Statistics South Africa on October 12 reported that mining production had increased by 2% year-on-year in August, with the biggest contributors being gold, iron-ore and platinum group metals (PGMs), contributing two, 1.9 and one percentage points, respectively, to the headline figure.
Chrome and diamonds also made positive contributions.
Coal production, however, decreased by 8.5%, shaving off a considerable 2.2 percentage points and limiting the overall growth in mining sector activity, Nedbank notes.
It says that, worryingly, mining production in August was down by 4.3% and 1.1% compared with the August 2017 to 2019 average and August 2019, respectively.
“Most minerals are in negative territory, except PGMs, chrome and diamonds, which are at higher levels by both measures.
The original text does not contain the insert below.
First-principles data

Calculations on Hf_In point defect close to the interface of amorphous HfO2 on amorphous In2O3 (3.0 Å deep in a-In2O3, measured from interface 1) with hybrid DFT (HSE06) (remark: one site in one model; a metastable level; the glass itself may hold the carrier; this method missed its lab check) yield a (+2/+1) charge transition level above the VBM of amorphous In2O3 of 0.51 eV.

PdNiGe2 (0 1 0) surface (#26), film thickness 17.8 Å / LDA / vacuum work function: 4.61 eV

Even though copper production has a small weighting, the commodity is a massive 58% lower than its 2017 to 2019 average,” Nedbank points out.
Mineral sales, meanwhile, remained robust, buoyed by global demand and elevated commodity prices.
Sales advanced by 35.1% in August from 35% a month earlier. The main contributor was PGMs, up 55.1% and adding considerable 18.9 percentage points to the total.
Gold, coal and iron-ore sales also made significant positive contributions.
Over the month, sales rebounded by 11.5% from the 10.5% decline in July, helped by the normalisation of operations at major ports following the unprecedented disruptions in July, Nedbank notes.
Overall sales are 61.6% and 74.2% higher than its 2019 level and three-year average, respectively. PGMs, iron-ore, coal and chrome have been the top performers. Gold sales are also in the green.
“The mining sector’s output levels seem to be normalising, while sales continue to shoot through the roof. While sales will probably be supported by increased global demand and still high commodity prices, we think most prices will begin levelling off into 2022.
“Overall, economic conditions remain conducive to continued expansion in mining sector activity over the remainder of the year.
“However, downside risks remain significant. The Delta variant’s continued prevalence and the associated lockdowns, global supply disruptions and the return of load-shedding will inhibit a faster pace of output activity,” Nedbank says.